For a country with such a high population density and the concomitant demands on land for subsistence agriculture, Malawi has set aside a considerable area for the protection of its natural resources. National Parks, Wildlife Reserves and Forest Reserves incorporate 21% of Malawi's land area, one of the highest percentages on the continent, but the integrity of a number of protected areas is no longer respected. In terms of globally important natural resources Malawi is best known for its freshwater fish. Along with Lake Tanganyika, Lake Malawi contains a greater variety of indigenous fish than any other freshwater lake in the world, with high levels of endemism (probably more than 90% among 500 or so species, particularly cichlids).

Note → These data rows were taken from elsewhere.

DFT results

Sc2SnGeO7 in Cm by PBEsol -> average electron effective mass 0.51 mₑ
NiCoSe2 in R-3m by r2SCAN -> lowest optical phonon frequency at Γ (imaginary shown as negative) 93.60 cm^-1
HgSe in P4_2/mnm by r2SCAN -> cell volume per atom 31 Å3/atom; vs observed: HgSe (F-43m): volume 28.07 Å³/atom (diffraction)
FeBe3 in P4/mmm, +1.6% strain along [110], no Poisson relaxation by rev-vdW-DF2 (remark: not the ground state) -> total magnetic moment per atom 0.0 μB per atom
Cu2Ag in P-3m1 by r²SCAN+SOC -> cell volume per atom 13 Å3/atom
BaPtSe in P6_3/mmc by PBEsol -> elastic constant C44 30.11 GPa, Poisson's ratio (Voigt–Reuss–Hill average) 0.323, longitudinal wave velocity of the polycrystalline aggregate 3.489 km/s, vt (polycrystal) 1.784 km/s, θD from the mean sound velocity 203.7 K
MnPtNi4 in Cmmm, -1.5% uniaxial strain along [100] by SevenNet-l3i5 (machine-learned potential) -> cell volume per atom 12 Å3/atom
SrCdS2O8 in R-3 by PBEsol (remark: without LO-TO splitting) -> highest-frequency Γ mode without LO–TO splitting 1146 cm^-1
CdHgMg4S6 in P3m1 by PET-OMat-S (machine-learned potential) -> elastic constant C44 17.20 GPa, Poisson's ratio (Voigt–Reuss–Hill average) 0.348, longitudinal wave velocity of the polycrystalline aggregate 4.741 km/s, vt (polycrystal) 2.290 km/s, θD from the mean sound velocity 264.8 K
TiVSi2 in P2/m by LAK -> D(E) averaged from about 0.2 eV below to about 0.2 eV above EF 0.615 states/eV per atom, average Fermi velocity 3.856 10⁵ m/s
LiZrRuSb in F-43m by MS2 -> calculated smallest valence-to-conduction band gap at the same k-point 1.814 eV
GaAlBAs3 in Imm2 by HSE06 -> calculated bandgap energy 1.5 eV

Formula	Symmetry	System	Theory	Remark	ΔE$_{sub}$ [eV]
Au$_{6}$AgSn$_{5}$	Pm	Mg-for-Ag substitution, site fraction 1/4	PET-OMAD-S (machine-learned potential)	-	-1.33
Ga3Al2P2As3	Cm	Zn substituting for Al (site 2 of 2), 1 in 6	PBEsol+D3	doubtful: it includes the strain energy of another functional's geometry	1.05
4H-SnS$_{2}$	P6$_{3}$mc	Cu-for-Sn substitution, site fraction 1/8	MACE-MPA-0+D3(BJ) (machine-learned potential)	-	2.70
Ta4Cr2C3	P3m1	W substituting for Ta (site 4 of 4), 1 in 16	AM05	doubtful: it includes the strain energy of another functional's geometry	0.61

Computed values

Crystal & Case & Functional & Remark & log10 of the equilibrium fractional coverage of the molecular (non-dissociated) precursor state at 250 °C, ignoring its reactions \\
\hline
a-SiO₂ with a surface OH coverage of 4.1 per nm² & (cyclopentadienyl)tris(dimethylamido)hafnium adsorbed on a full inhibitor layer of benzotriazole (bound by benzotriazole + OH* → C6H4N3* + H2O; 2.1 per nm²), cell footprint 1.45 nm², gas pressure set to 10 Pa & transition-state theory on ωB97M-V//r2SCAN+rVV10 & not checked against measurements; one patch of a glass that a learned potential made; the slab has a lower form; with estimated vibrations & -5.2 \\
beta-Si₃N₄ (0001) with 6.0 OH and 6.0 NH groups per nm² & trichloro(cyclopentadienyl)hafnium adsorbed, cell footprint 1.50 nm², gas pressure set to 10 Pa & transition-state theory on rev-vdW-DF2//r2SCAN+rVV10 & not checked against measurements; includes a surface proton's move; the slab has a lower form & -6.2 \\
Calculated properties

Crystal; Space group; Method; Volume [Å³ per atom]
Al₂InSb₃; C2, monoclinic; r2SCAN meta-GGA; 31.3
Computed values

We ran SevenNet-0 (machine-learned potential) on Ba3Tl2P4 [C2/c] and found that its volume is 32.0 Å^3/atom. We ran TASK on Cs4Hg2AsSb [Amm2] (remark: doubtful: the gap is so narrow that the bands may be crossed or inverted) and found that its calculated minimum direct band gap is 0.102 eV.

Computed values

| formula | symmetry | system | theory | remark | result |
|---|---|---|---|---|---|
| CsRb$_{5}$Au$_{2}$Br$_{4}$ | C2/m, #12 | (001) plane strained biaxially by -0.5% | r²SCAN+D4 | - | E$_{strain}$ 0.099 meV per atom; avg. in-plane stress (+ = tension) -0.075 GPa |
| Al4P3Sb | Amm2 | -2.4% uniaxial strain along [100] | r2SCAN | - | E$_{strain}$ 5.162 meV per atom; stress along the uniaxial loading direction (positive for tension) -3.081 GPa |
| 2H-WS$_{2}$ | P6$_{3}$/mmc, #194 | +0.75% uniaxial deformation along [11$\bar{2}$0] | LDA | - | E$_{strain}$ 0.674 meV per atom; stress along the uniaxial loading direction (positive for tension) 1.822 GPa |
| Ti$_{2}$AlN MAX phase | - | strained +2.25% in shear between [0001] and [11$\bar{2}$0] | PET-OMAD-S (machine-learned potential) | - | E$_{strain}$ 2.148 meV per atom; τ 2.397 GPa |
| AcZn$_{2}$PN$_{4}$ | I$\bar{4}$2m, #121 | (100) plane strained biaxially by +2.25% | r²SCAN+rVV10 | - | E$_{strain}$ 8.785 meV per atom; avg. in-plane stress (+ = tension) 4.840 GPa |
| Mg$_{3}$SnS$_{4}$ | P4/mmm, #123 | strained +1.8% in shear between [100] and [001] | CHGNet 0.3.0 (machine-learned potential) | - | E$_{strain}$ -0.005 meV per atom; τ 0.098 GPa |
| Ga3AlN4 | P-43m | +1.6% biaxial strain in the (001) plane | GFN1-xTB (tight binding) | - | E$_{strain}$ 2.956 meV per atom; avg. in-plane stress (+ = tension) 2.270 GPa |
| NaAgGa$_{2}$Te$_{4}$ | I$\bar{4}$, #82 | (001) plane strained biaxially by -2.25% | PBEsol | - | E$_{strain}$ 3.215 meV per atom; avg. in-plane stress (+ = tension) -0.742 GPa |
| NaLa$_{2}$TaO$_{6}$ | P2$_{1}$/c, #14 | +1% uniaxial deformation along [100] | PET-MAD-S 1.6 (machine-learned potential) | - | E$_{strain}$ 0.617 meV per atom; stress along the uniaxial loading direction (positive for tension) 1.458 GPa |
| MgGeO$_{3}$ ilmenite | - | -2% uniaxial deformation along [0001] | r²SCAN+D3(BJ) | - | E$_{strain}$ 3.521 meV per atom; stress along the uniaxial loading direction (positive for tension) -5.879 GPa |
| CaGe$_{3}$S$_{4}$ | Pm, #6 | (010) plane strained biaxially by +2.4% | LDA | doubtful: the cells may differ in a second way, such as a distortion that only some of them made, so their differences needn't come from the stated change | E$_{strain}$ 0.975 meV per atom |
| CaPb2SnTe4 | P2/m | +1.2% uniaxial strain along [001] | optPBE-vdW | - | E$_{strain}$ 0.657 meV per atom; stress along the uniaxial loading direction (positive for tension) 0.513 GPa |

Simulation summary

When Pd [Fm-3m] is calculated with DFT-r2SCAN, the transverse speed of sound in a polycrystal is 1.873 km/s and the elastic Debye temperature is 255.9 K. Experimentally, it has a transverse speed of sound of 1900 m/s (fcc) and a Debye temperature of 275 K (from elastic constants, elastic constants extrapolated to 0 K). When the Co-Rh compound CoRh₄ [I4/m] (at the lattice parameters of IrRh₄) is calculated with DFT-r2SCAN, the transverse speed of sound in a polycrystal is 2.990 km/s and the elastic Debye temperature is 413.2 K. We ran DFT-PBEsol on cadmium chromium nickel oxide (Cd₅CrNi₂O₈) [P4/mmm] and found that its transverse speed of sound in a polycrystal is 2.273 km/s and its elastic Debye temperature is 334.7 K. We ran DFT-PBEsol on potassium palladium sulfide (K₂PdS₂) [Cmc2₁] and found that its transverse speed of sound in a polycrystal is 2.060 km/s and its elastic Debye temperature is 237.1 K. When Cd₃BeS₂Te₂ [Pmm2] is calculated with DFT-PBEsol, the transverse speed of sound in a polycrystal is 1.872 km/s and the elastic Debye temperature is 211.2 K. When Ba5Mg [P4/mmm] is calculated with DFT-HSE06, the transverse speed of sound in a polycrystal is 1.418 km/s and the elastic Debye temperature is 119.6 K. When rubidium barium zinc sulfide (Rb₂BaZn₂S₄) [P-1] (P-1 ordered phase, 50% dissimilar pairs) is calculated with PET-MAD-S 1.6 (machine-learned potential), the transverse speed of sound in a polycrystal is 1.932 km/s and the elastic Debye temperature is 210.3 K. We ran DFT-r2SCAN on BaAgNaSe2 [Cmme] (on the lattice of BaAgCuSe2) and found that its transverse speed of sound in a polycrystal is 1.929 km/s and its elastic Debye temperature is 221.9 K. When MnPdP [P-62m] is calculated with DFT-PBEsol (remark: not the ground state), the transverse speed of sound in a polycrystal is 2.228 km/s and the elastic Debye temperature is 315.4 K. When Co4RuNi [P-6m2] is calculated with DFT-r2SCAN, the transverse speed of sound in a polycrystal is 3.152 km/s and the elastic Debye temperature is 468.0 K. When RhPd3 [Cmmm] is calculated with DFT-PBEsol, the transverse speed of sound in a polycrystal is 2.547 km/s and the elastic Debye temperature is 351.1 K. We ran DFT-PBEsol on Fr3CuAg2P2 [C2/m] and found that its transverse speed of sound in a polycrystal is 1.074 km/s and its elastic Debye temperature is 114.9 K.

First-principles data

r2SCAN-L predicts that the neutral sulfur self-interstitial in rhombohedral ZnSc$_3$Ca$_3$S$_8$ [R-3m] (60-atom simulation cell) has a density of electronic states g(E) within roughly 0.4 eV on either side of the Fermi level of 0.264 states/eV per atom.
r2SCAN meta-GGA gives a vanadium substitutional on copper in auricupride (Cu$_3$Au) (on 1 of 24 sublattice sites) a substitution energy E$_{sub}$ of 0.49 eV.
HSE06 hybrid DFT gives Mn substituting for Al in NiAs-type AlAs [P63/mmc] (1 in 18) (remark: doubtful) a density of electronic states g(E) within roughly 0.4 eV on either side of the Fermi level of 0.156 states/eV per atom.
r2SCAN+rVV10 predicts that the monoclinic Cu$_2$AgCa$_2$ (100) surface [C2/c] (t$_{film}$ = 14.2 Å) has a density of electronic states g(E) within roughly 0.2 eV on either side of the Fermi level of 0.457 states/eV per atom.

DFT results

- orthorhombic CsZnAgS2 (Cmme, orthorhombic): HSE06 E_form -0.9 eV/atom
- monoclinic Ti10B3C3Si4 (P2/m, monoclinic): PET-MAD-S 1.6 (machine-learned potential) E_form -0.7 eV/atom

Computed values

[SevenNet-0 (machine-learned potential)] monoclinic ordered In₀.₅Al₁.₅O₃ (Cm): formation energy from the elements = -2.6 eV/atom
[r²SCAN] orthorhombic La₃Zn₂Sn₂ (Immm): formation energy from the elements = -0.7 eV/atom
[r2SCAN+D3(BJ)-ATM+SOC] orthorhombic GaAl₄PAs₄ (Imm2): formation energy from the elements = -0.6 eV/atom
[DFT-LDA] orthorhombic Ti₃MoW₂Ge₂Si (Amm2): formation energy from the elements = -0.5 eV/atom
[HSE] cubic W₃Rh (Fm3̄m): formation energy from the elements = 0.3 eV/atom
[GGA-PBEsol] orthorhombic BaScAgTe₂Se (Cmcm): formation energy from the elements = -1.3 eV/atom
[LAK] orthorhombic TiWCN (Pmn2₁) (remark: doubtful: it includes the strain energy of another functional's geometry): formation energy from the elements = -0.6 eV/atom
[HSE] HfV3CN2 (Imm2) (remark: doubtful: it includes the strain energy of another functional's geometry): formation energy from the elements = -0.9 eV/atom
[WC] trigonal InGaAl₆N₈ (P3m1) (remark: doubtful: it includes the strain energy of another functional's geometry): formation energy from the elements = -1.2 eV/atom
[rev-vdW-DF2] monoclinic Sn₂ZrSe₅Te (Cm) (remark: doubtful: it includes the strain energy of another functional's geometry): formation energy from the elements = -0.6 eV/atom
[SOGGA] cubic Mg₃BeSe₄ (P4̄3m): formation energy from the elements = -1.0 eV/atom
[r2SCAN+D3(BJ)] SbAsS2F2 (Pmn21): formation energy from the elements = -1.1 eV/atom
[PET-OMAD-S (machine-learned potential)] trigonal Al₆N₄PAs (P3m1): formation energy from the elements = -0.9 eV/atom
[DFT-LDA] orthorhombic Nb₅Ge (Cmmm): formation energy from the elements = -0.2 eV/atom
[r²SCAN] Ga2AlBSb4 (P-42m): formation energy from the elements = 0.0 eV/atom
[GGA-PBEsol] monoclinic Cu₃AlGa₂S₆ (C2/m): formation energy from the elements = -0.5 eV/atom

Computed values

formula; space group; system; method; remark; zero-phonon line for electron capture in charge state +3 [eV]; Franck-Condon shift dFC for capture of an electron by a center of charge +3 [eV]; luminescence peak if a centre of charge +3 captures an electron radiatively [eV]; emission FWHM at 300 K for electron capture in charge state +3 [eV]
cubic ordered Ga0.25Al0.75P; No. 215; Al self-interstitial (Al_{i}); DFT-HSE06; further charges may be stable; 1.23; 0.08; 1.16; 0.15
ZrAgInSn (#47) by PET-OMat-S (machine-learned potential) -> mixing energy relative to ZrAgIn₂ and ZrAgSn₂ in the P4/mmm structure -23.62 meV/atom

Malawi and many other African countries face a similar array of conservation issues: these include habitat degradation, fire, illegal hunting and over-fishing, invasive alien plants, the degazetting of protected areas and the ineffective implementation and enforcement of conservation legislation. However, Malawi
boasts large tracts of pristine wilderness which are probably less exposed to environmental, population, industrial and political pressures than many neighbouring countries. Nevertheless, this could quickly change if appropriate conservation measures are not implemented and if the current conservation infrastructure is not properly maintained.
The African Bird Club made an award from its conservation fund in 2004 for a short study of Blue Swallow Hirundo atrocaerulea in Nyika National Park.